I want to begin this week with an idea, and I want everyone to seriously think about it.
It is a need Ellis County will have for at least the next decade.
Is anyone out there with money and passion (and a business to promote) interested in taking part in a weekly data center newsletter for Ellis County?
This week I’m trying to figure out how to incorporate all I have uncovered in just the last hour in my small word count with this column.
I have received many comments from readers, politicians, etc. who are excited I’m writing “The Good, the Bad and the Bandwidth” and offering great topics and questions.
Taking “The Good, the Bad and the Bandwidth” to the next level with information and steps in a newsletter to achieve goals does, find meetings, and more seems to be necessary.
Information is power!
So, with that housekeeping out of the way, I ran across some data center information this week stating the major concerns in Ellis County regarding the onslaught of these centers.
The strongest concerns are electricity demand, water consumption and specifically in Ellis County, there is a growing concern about land use and quality of life as more rural areas are converted into industrial development.
As I was reading as to why this area is becoming Data Center Central USA, I first learned Ellis County’s data center growth is not scattered.
In fact, it’s following a very predictable rule.
After learning this bit of knowledge, it became obvious that this entire building and construction buildout everywhere was likely in the planning stages for data centers a good while before Planning & Zoning, City Councils, Commissioners Court or others ever voted or realized the cart was put before the horse years ago.

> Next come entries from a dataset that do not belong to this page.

Simulation summary

Co (Fm-3m, #225), substitutional lead (Pb_Co), 1 in 27 | DFT (PBEsol) | cell parameter a 3.512 Å | mean dopant–neighbour distance over the 12 closest atoms 2.588 Å | ΔV_atom/V_atom 3.613 %
GeS2 (Fdd2, #43) | DFT (r2SCAN) | cell parameter a 11.20 Å | b-axis lattice constant 22.71 Å | lattice parameter c 7.916 Å; vs experiment: a = 11.66, b = 22.34, c = 6.86 Å (diffraction, on the paper's own axes)
Hf2ZrN (Cmmm, #65) | DFT (r2SCAN) | cell parameter a 4.861 Å | b-axis lattice constant 9.077 Å | lattice parameter c 3.202 Å
V4O3F5 (Imm2), Zr substituting for V (next to 3 F and 3 O), 1 in 12 | DFT (r2SCAN) | cell parameter a 6.158 Å | b-axis lattice constant 6.872 Å | lattice parameter c 6.520 Å | mean dopant–neighbour distance over the 6 closest atoms 2.080 Å | ΔV_atom/V_atom 2.750 %
Cd2SSe (I-42d, #122) | hybrid DFT (HSE06) | cell parameter a 6.016 Å | lattice parameter c 12.01 Å | mass density 5.130 g/cm³ | avg. NN distance rNN 2.580 Å | minimum distance between any two atoms 2.555 Å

The predictable data center location rule would be where highways, high-voltage power lines, and available land overlap, which is where data centers cluster.
In Ellis County, that overlap is strongest along the I-35E (current core), transmission corridors feeding DFW south and the expanding industrial zoning around Red Oak and Midlothian
To begin, the first question I was asking was with more than a dozen data center projects planned or operating in the county, how much new tax revenue will residents receive compared with the additional demands on power infrastructure, water resources, and rural land?

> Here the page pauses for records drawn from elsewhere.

Compound; Space group; Case; Method; Remark; Result; observed
monoclinic Cd₂Zn₂TeSe₃; C2; -; r2SCAN+rVV10; -; formation enthalpy -0.70 eV atom⁻¹; -
rhombohedral Ca₃MoO₆(112̄0) slab; R3̄; -; DFT-r2SCAN; may be polar; surface energy σ 1.81 J/m²; -
monoclinic PdSO₃; P2₁/m; -; vdW-DF3-opt2; -; net spin moment 0.00 Bohr magnetons per atom; -
tetragonal YPd₁₅Sn₄; P4/mmm; -; DFT-r2SCAN; -; "crystal density 11.01 g/cm^3; energy relative to the most stable decomposition products 2 meV per atom; cohesive energy E_c 4.49 eV atom⁻¹; density of states at the Fermi level 0.13 per eV per atom"; -
normal spinel MgAl₂O₄; -; -; DFT-HSE06; -; calculated direct gap E_g^dir 7.19 eV; -
Fe7Al; Im-3m; -; DFT-r2SCAN; -; atomic volume 11.9 Å3/atom; -
orthorhombic Ba₂Sb₂O₇; Imma; -; G0W0 with spin-orbit coupling; -; calculated energy band gap 3.38 eV; -
PbMgO3; R-3; -; DFT-r2SCAN; -; compression modulus 138 GPa; -
tetragonal Fe₅Al₄Si; P4/mmm; -; DFT-r2SCAN; -; formation enthalpy -0.23 eV atom⁻¹; -
cubic Sc₄C₃; I4̄3d; -; DFT-r2SCAN; -; formation enthalpy -0.64 eV atom⁻¹; -
orthorhombic SiTe; Cmc2₁; -; r2SCAN+rVV10; -; net spin moment 0.00 Bohr magnetons per atom; -
tetragonal SnGeO₄; I4̄; -; DFT-r2SCAN; -; compression modulus 20 GPa; -
perovskite CaSnO₃(140) slab; -; -; DFT-r2SCAN; -; surface energy σ 1.51 J/m²; -
zinc-blende AlAs; F4̄3m; -; r2SCAN+rVV10; -; compression modulus 77 GPa; bulk modulus 77 GPa (zincblende)
tetragonal CuGa₂AsS₂(001) slab; I4̄m2; -; r2SCAN+rVV10; may be polar; surface energy σ 1.45 J/m²; -
CuC3N4H5S; P21/c; -; r2SCAN+rVV10; -; "shear modulus G 12 GPa; E-modulus 29 GPa"; -
rhombohedral Sc₂(CN₂)₃; R3̄c; -; DFT-HSE06; -; calculated energy band gap 4.67 eV; -
Mo2MnB2; P4/mbm; (100) surface; DFT-r2SCAN; -; surface energy σ 3.18 J/m²; -
Zr3Te2; I4/mmm; (001) surface; DFT-r2SCAN; -; surface energy σ 0.07 J/m²; -
monoclinic Pt₂SnSb₃(101̄) slab; Pm; -; DFT-r2SCAN; -; surface energy σ 0.97 J/m²; -
orthorhombic Sr2Si; Pnma; -; DFT-HSE06; -; calculated direct gap E_g^dir 0.79 eV; -
tetragonal CaSeO₄; I4₁/a; -; DFT-r2SCAN; -; atomic volume 12.4 Å3/atom; -
tetragonal Ba₃Al₂O₅F₂; I4/mmm; -; AFQMC on cohesion (with the RPA's size correction); -; "atomisation energy per atom calculated with AFQMC 5.74 eV atom⁻¹; correlation share of E_coh 32 %"; -
monoclinic As₄Se₄; P2₁/c; -; HSE06+D3; -; "calculated direct gap E_g^dir 1.90 eV; crystal density 5.23 g/cm^3; energy relative to the most stable decomposition products 14 meV per atom"; density 4.811 g/cm³ (monoclinic)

Local officials, utility providers, developers, and residents are increasingly debating this question, and some city councils (like in Red Oak recently) do not care what their residents want, but this issue as stated earlier begins way before it is voted on by the city council.
If residents in Ellis County feel like decisions are being made “over their heads,” remember there are practical options that can be used:
1. Use formal transparency tools because Texas has strong open records laws. You can file Public Information Act (PIA) requests for developer agreements, water/power contracts, zoning pre-applications, economic development incentive packages and these quickly reveal what has been negotiated versus assumed.

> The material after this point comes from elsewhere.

According to SevenNet-l3i5+D3(BJ) (machine-learned potential), CsCl-type CsAu (Pm-3m) (-1.2% uniaxial strain along [001]) (remark: without LO-TO splitting) has a highest Γ-point phonon frequency of 60 cm⁻¹.

According to rVV10, α-molybdenum(IV) telluride (+2% biaxial strain in the (0001) plane) (remark: without LO-TO splitting) has a highest Γ-point phonon frequency of 267 cm⁻¹. As measured, unstrained MoTe2 (P63/mmc) has a highest zone-centre phonon of 290 cm⁻¹ (micro-Raman).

2. Show up to city meetings in addition to the city council. The most influence happens before votes in Planning & Zoning Commission meetings, Economic Development Corporation meetings, Utility board/infrastructure committees, when an item reaches council for a vote, it is often already structured.
3. Organize around specific “decision choke points.” So instead of broad opposition, focus on rezoning applications, utility capacity approvals, tax abatement agreements, and annexation requests. This is where decisions can still be modified or delayed.
4. Increase turnout and targeted testimony at city council meetings. Regular attendance will make an impact speaking on water usage, traffic, taxes, and usage data.
5. Engage county-level government and if the politicians do not want to help, vote them out. In places like Ellis County, major infrastructure issues (water, roads, permitting) often sit at the county level, not just city level. You can also attend county commissioner’s court; request agenda items be added and contact precinct commissioners directly.
6. Keep strategic documentation. Timelines of approvals, comparisons of promised versus actual tax revenue, infrastructure strain estimates (water, schools, power load) – because sometimes changes need state-level attention.
7. Legal/structural checks. If there is evidence of procedural violations, file Open Meetings Act complaints (Texas Attorney General), ethics complaints (conflict of interest issues), and audit requests via state oversight channels.
Even when residents feel “ignored,” councils do respond to being voted out and will be concerned if turnout persists over multiple meetings, there are legal pressures (records, procedure, compliance), and there is an economic argument that shows costs outweigh incentives.